▸ Task
Pull each line holding "dimensions" out of the entries below.

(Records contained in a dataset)

Cs2HgCl4 [P21] by PBEsol => mean distance between the Cl site and its first-shell neighbors 2.498 angstrom
SiSeCl₂ [C2/m, no. 12] by rev-vdW-DF2 => mean distance between the Cl site and its first-shell neighbors 2.238 angstrom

DFT results

[r²SCAN] ZnCuO2 (No. 99): mean Fermi velocity = 5.488 10⁵ m/s
[PBE+D3] AuCu3-type LaBi3 (remark: doubtful): mean Fermi velocity = 8.424 10⁵ m/s
[GGA-PBE] WSi2 (P6/mmm) (remark: doubtful): mean Fermi velocity = 7.414 10⁵ m/s
[r²SCAN] CoAgAl (No. 107), ε_[001] = +0.8%, uniaxial: mean Fermi velocity = 4.690 10⁵ m/s
[GGA-PBE] Pt: mean Fermi velocity = 4.140 10⁵ m/s, shear modulus (Hill average) = 54.36 GPa, Young's modulus (Hill average) = 152.2 GPa, energy relative to the hcp structure = -57.77 meV/atom, Poisson's ratio (Hill average) = 0.400, longitudinal speed of sound in a polycrystal = 3.957 km/s [measured: shear modulus = 60.9 GPa (fcc, 298 K, annealed), Young's modulus = 170 GPa (fcc), Poisson's ratio = 0.387 (polycrystal, 291 K, pure, cast), longitudinal speed of sound = 3.96 km/s (polycrystal, 293 K)]
[LDA] B2 IrAl (Pm-3m), at 1.5 GPa: mean Fermi velocity = 4.487 10⁵ m/s
[PW91] Hf2SiGe (No. 47) (remark: doubtful): mean Fermi velocity = 4.465 10⁵ m/s
[LDA] MoSiC2 (No. 156): mean Fermi velocity = 3.767 10⁵ m/s
[GGA-PBE] TiFe (Pm-3m), +2.4% biaxial strain in the (001) plane: mean Fermi velocity = 4.129 10⁵ m/s, energy relative to the unstrained cell = 19.68 meV/atom, mean in-plane stress, positive in tension = 9.695 GPa
[rSCAN] Pt2ZnAg (No. 123), -3% (001) biaxial strain, out-of-plane dimension fixed (remark: doubtful): mean Fermi velocity = 6.079 10⁵ m/s
[GGA-PBE] Pb2Al (No. 139) (remark: doubtful): mean Fermi velocity = 9.008 10⁵ m/s
[LDA] Mg2Pb (No. 164) (remark: doubtful): mean Fermi velocity = 10.42 10⁵ m/s
[r²SCAN] Pb3Sn (No. 115) (remark: doubtful): mean Fermi velocity = 7.053 10⁵ m/s
[GGA-PBEsol] TiCd (No. 129) (remark: doubtful): mean Fermi velocity = 3.548 10⁵ m/s
[LDA] NiCu (No. 141): mean Fermi velocity = 2.010 10⁵ m/s
[WC] hcp Ir (No. 194), under biaxial strain of -3% in the (11-20) plane (remark: doubtful): mean Fermi velocity = 4.996 10⁵ m/s
[GGA-PBEsol] EuTe (No. 225): mean Fermi velocity = 1.557 10⁵ m/s, largest spin moment on one atom = 6.597 μB [measured: ordered moment = 6.94 μB (NaCl type, for Eu, extrapolated to 0 K)]
[AM05] AgAuCuIn (No. 156) (remark: doubtful): mean Fermi velocity = 10.51 10⁵ m/s
[PBE+D3(BJ)] CuScAsCl (No. 160), at the lattice parameters of CuAlAsCl (remark: doubtful): mean Fermi velocity = 2.893 10⁵ m/s
[LAK] MgPd3 (No. 65) (remark: doubtful): mean Fermi velocity = 4.336 10⁵ m/s
[LAK] HgGeN2 (No. 187), at the lattice parameters of HgSiN2: mean Fermi velocity = 3.831 10⁵ m/s
[RPBE] TaCo2Ag (Fm-3m): mean Fermi velocity = 3.178 10⁵ m/s
[LDA] Ag2CdTl (No. 25), ε_[100] = -3%, uniaxial (remark: doubtful): mean Fermi velocity = 9.383 10⁵ m/s
[r2SCAN+D3(BJ)] TlInNP (No. 160), external pressure of 3 GPa (remark: doubtful): mean Fermi velocity = 3.636 10⁵ m/s
[rSCAN] CoCuSnBi (No. 156) (remark: doubtful): mean Fermi velocity = 5.161 10⁵ m/s
[GGA-PBE] AgTiS2 (No. 160), at the lattice parameters of AgZrS2: mean Fermi velocity = 2.190 10⁵ m/s, largest spin moment on one atom = 0.654 μB
[PBE+D3(BJ)] TiS2 (No. 164), +2.25% uniaxial deformation along [11-20], cell otherwise fixed: mean Fermi velocity = 3.094 10⁵ m/s, energy relative to the unstrained cell = 3.575 meV/atom, uniaxial stress, positive in tension = 3.119 GPa
[LDA] Te (No. 221), under biaxial strain of -2.4% in the (001) plane: mean Fermi velocity = 15.38 10⁵ m/s
[PBE+D3(BJ)] BiI (No. 221): mean Fermi velocity = 8.072 10⁵ m/s, energy relative to the C2/m structure = 477.1 meV/atom
[WC] simple cubic Si (remark: doubtful): mean Fermi velocity = 13.33 10⁵ m/s
[LDA] Mo3Co (No. 65): mean Fermi velocity = 4.360 10⁵ m/s
[revPBE] NiAg (Cmmm): mean Fermi velocity = 3.244 10⁵ m/s, largest spin moment on one atom = 0.293 μB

{"formula": "MgHfN₂", "sg": "P3m1, no. 156", "xc": "r²SCAN", "shear modulus [GPa]": 76, "Young's modulus [GPa]": 199}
First-principles data

Calculations on AgCaInMgSe₄ (No. 82) with optB88-vdW yield a mixing energy relative to Mg₂AgInSe₄ and Ca₂AgInSe₄ in the I4̄2m structure of -3.187 meV per atom.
{"formula": "CuAl2-type In₂Cu", "xc": "HISS", "calculated band gap Eg [eV]": 0.00}
{"formula": "HgNO₂ (mercury(I) nitrite)", "sg": "P2₁/c", "case": "at 6 GPa", "xc": "HSE06+D3(BJ)", "calculated band gap Eg [eV]": 2.44}
{"formula": "NaLuP₂O₆", "sg": "R3", "xc": "HISS", "calculated band gap Eg [eV]": 3.34}
{"formula": "CsSrCO₃F", "sg": "P6̄m2", "case": "+0.75% biaxial strain in the (11-20) plane", "xc": "DD-RSH-CAM", "calculated band gap Eg [eV]": 9.05}
{"formula": "CaAgZnAl2", "sg": "Imm2", "case": "on the lattice of SrAgZnAl2", "xc": "DFT-HSE06", "calculated band gap Eg [eV]": 0.00}
{"formula": "In4Co", "sg": "I4/mmm", "xc": "DFT-HSE06", "calculated band gap Eg [eV]": 0.00}
{"formula": "SbSBr (antimony sulfide bromide)", "sg": "C2/m", "experiment": "SbSBr (Pnma): optical gap = 2.2 eV (approximate, light absorption)", "xc": "LDA (VWN)", "calculated band gap Eg [eV]": 1.25}
{"formula": "PtPd₂Al", "sg": "Fmmm", "xc": "DFT-HSE06", "calculated band gap Eg [eV]": 0.00}
{"formula": "PbCu₂O₃", "sg": "P2/m", "xc": "DFT-HSE06", "calculated band gap Eg [eV]": 0.00}
{"formula": "TiSi4C5", "sg": "P3m1", "xc": "optB88-vdW", "calculated band gap Eg [eV]": 1.06}
{"formula": "InAl₃P₃As", "sg": "Pm", "case": "on the lattice of GaAl3P3As", "xc": "DFT-HSE06", "calculated band gap Eg [eV]": 2.04}
{"formula": "Sc2O3", "sg": "P63/mmc", "experiment": "Sc2O3 (Ia-3): band gap = 6.3 eV", "xc": "DFT-HSE06", "calculated band gap Eg [eV]": 4.73}
{"formula": "KLaSe₂", "sg": "R3̄m", "xc": "r2SCAN+SOC", "calculated band gap Eg [eV]": 2.50}
{"formula": "VZn₃", "sg": "Pm3̄m", "xc": "DFT-HSE06", "calculated band gap Eg [eV]": 0.00}
{"formula": "HP1-silicon(IV) sulfide", "sg": "P2₁/c", "case": "+2.4% uniaxial strain along [010], other dimensions held", "xc": "rVV10", "calculated band gap Eg [eV]": 2.98}
{"formula": "Si₂O₃ (disilicon trioxide)", "sg": "P2₁/c", "xc": "DFT-PBEsol", "calculated band gap Eg [eV]": 0.93}
{"formula": "Na₄Li₂PSb", "sg": "Amm2", "xc": "DFT (LDA)", "calculated band gap Eg [eV]": 0.59}
{"formula": "Mg2CuInSe4", "sg": "I-42m", "xc": "DSH", "calculated band gap Eg [eV]": 2.56}
{"formula": "K2Ca2IBr5", "sg": "P1", "xc": "RS-DDH+SOC", "calculated band gap Eg [eV]": 6.67}
{"formula": "LiSrAs", "sg": "P6̄m2", "xc": "CAM-B3LYP", "calculated band gap Eg [eV]": 3.83}
{"formula": "Mg6ZrS8", "sg": "Fm-3m", "xc": "DFT-PBEsol", "calculated band gap Eg [eV]": 1.88}
{"formula": "In₃GaSe₂S₂", "sg": "Cm", "case": "at 1.5 GPa", "xc": "B1WC", "calculated band gap Eg [eV]": 1.91}
{"formula": "CsRb₂WO₃F₃", "sg": "R3", "xc": "DD-RSH-CAM", "calculated band gap Eg [eV]": 8.90}
{"formula": "In₅P₄Sb", "sg": "I4̄m2", "case": "-3% biaxial strain in the (001) plane, other dimensions held", "xc": "DFT-r2SCAN", "calculated band gap Eg [eV]": 0.65}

▸ Written answer
{"formula": "HP1-silicon(IV) sulfide", "sg": "P2₁/c", "case": "+2.4% uniaxial strain along [010], other dimensions held", "xc": "rVV10", "calculated band gap Eg [eV]": 2.98}
{"formula": "In₅P₄Sb", "sg": "I4̄m2", "case": "-3% biaxial strain in the (001) plane, other dimensions held", "xc": "DFT-r2SCAN", "calculated band gap Eg [eV]": 0.65}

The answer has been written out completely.